Specific Trade concerns
Australia introduced a new draft bill regulating the appearance and features of tobacco packaging. According to the draft legislation, all tobacco products sold in Australia would have olive-coloured plain packaging as of 1 July 2012. No logos or brand images would be permitted on the packaging. The product brand name would appear in uniform font on the front, top and bottom of the package, and graphic health warnings would continue to be displayed. This measure was notified to the WTO on 8 April 2011 (G/TBT/N/AUS/67).
Fourteen Members raised trade concerns with Australia’s measure. While Members did not challenge Australia’s public health objectives, they argued that such regulations could create an unnecessary barrier to trade, since they viewed the measure as more trade restrictive than necessary to achieve Australia’s public health objective.
Some members argued that Australia had not provided sufficient scientific evidence linking tobacco plain packaging to a reduction in tobacco consumption, especially among young people. In other words, they questioned the efficacy of the measure to achieve the stated objective.

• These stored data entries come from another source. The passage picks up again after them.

Q: What does ML-r²SCAN give for the vanadium nickel boride V$_{2}$Ni$_{21}$B$_{6}$ in P$\bar{1}$, #2?
A: The plasma frequency is 2.4 eV.

Task: estimate the ML-r²SCAN result for intermetallic Zr$_{2}$MoRh in Fm$\bar{3}$m, #225.
Answer: plasma frequency 5.5 eV

Task: estimate the ML-r²SCAN result for the hafnium titanium silicide Hf$_{3}$Ti$_{2}$Si$_{3}$ in P6$_{3}$/mcm, #193.
Answer: plasma frequency 2.6 eV

Task: estimate the ML-r²SCAN result for Ca$_{5}$Hf$_{3}$MgAl$_{15}$Cu$_{7}$ in C2/m, #12.
Answer: plasma frequency 3.1 eV

Q: What does ML-r²SCAN give for the vanadium copper telluride V$_{3}$Cu$_{3}$Te in Fd$\bar{3}$m, #227?
A: The plasma frequency is 1.5 eV.

Q: What does ML-r²SCAN give for intermetallic ReIr$_{3}$Zr$_{12}$ in P4/mmm, #123?
A: The plasma frequency is 3.6 eV.

Q: What does ML-r²SCAN give for LuTi3AlNi3Pt4 in R-3m?
A: The plasma frequency is 2.3 eV.

Q: What does ML-r²SCAN give for Sn$_{3}$AsN in P4$_{1}$2$_{1}$2, #92?
A: The plasma frequency is 1.4 eV.

Task: estimate the ML-r²SCAN result for intermetallic ScNiRhIr in Pmmm, #47.
Answer: plasma frequency 5.6 eV

Q: What does ML-r²SCAN give for Ba6Au5As in Immm?
A: The plasma frequency is 2.8 eV.

Task: estimate the ML-r²SCAN result for intermetallic DyCa$_{2}$ in P6$_{3}$/mmc, #194.
Answer: plasma frequency 1.9 eV

Q: What does ML-r²SCAN give for intermetallic Rh$_{7}$Pt$_{5}$ in C2/m, #12?
A: The plasma frequency is 6.8 eV.

Q: What does ML-r²SCAN give for intermetallic Hf$_{5}$NbIn$_{2}$ in I4/mmm, #139?
A: The plasma frequency is 3.4 eV.

Q: What does ML-r²SCAN give for MgMn2MoPt6Au2 in I-4m2?
A: The plasma frequency is 3.1 eV.

Task: estimate the ML-r²SCAN result for LaScCu10SiB in Amm2.
Answer: plasma frequency 3.7 eV

Task: estimate the ML-r²SCAN result for intermetallic EuPdZn in Pnma, #62.
Answer: plasma frequency 3.4 eV

Task: estimate the ML-r²SCAN result for Zr2IrP in P21/m.
Answer: plasma frequency 3.5 eV

Q: What does ML-r²SCAN give for TiNiZnIn in F-43m?
A: The plasma frequency is 4.1 eV.

Task: estimate the ML-r²SCAN result for Ca$_{12}$InGe$_{2}$P$_{2}$S$_{3}$N$_{4}$ in P$\bar{6}$m2, #187.
Answer: plasma frequency 2.2 eV

Task: estimate the ML-r²SCAN result for the titanium cobalt indium carbide TiCoInC in I4$_{1}$/amd, #141.
Answer: plasma frequency 2.5 eV

Q: What does ML-r²SCAN give for Ca6Ti3Ta5N14 in P2/m?
A: The plasma frequency is 3.6 eV.

Q: What does ML-r²SCAN give for intermetallic Ca$_{3}$Sc$_{7}$Ag$_{2}$ in C2/m, #12?
A: The plasma frequency is 1.5 eV.

Q: What does ML-r²SCAN give for Sr2Pt3Cu in R3?
A: The plasma frequency is 3.1 eV.

Task: estimate the ML-r²SCAN result for VCr15Si2NiW in Cmmm.
Answer: plasma frequency 2.0 eV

Australia said that the plain packaging legislation was designed to protect public health. Australia stressed that 3 million Australians continued to smoke daily and that tobacco was responsible for the death of 15 000 Australians every year. In addition, smoking imposed annual costs of AUD31.5 billion on Australia’s economy and society. Plain packaging legislation was recommended by Australia’s leading public health experts, as it would eliminate one of the last remaining forms of tobacco advertising: packaging. Australia declared that plain packaging was the next logical step in its tobacco control efforts, and was part of a suite of new measures including a 25% increase in tobacco excise tax, increased investment in social marketing anti-smoking campaigns, and efforts to curb tobacco advertising on the internet.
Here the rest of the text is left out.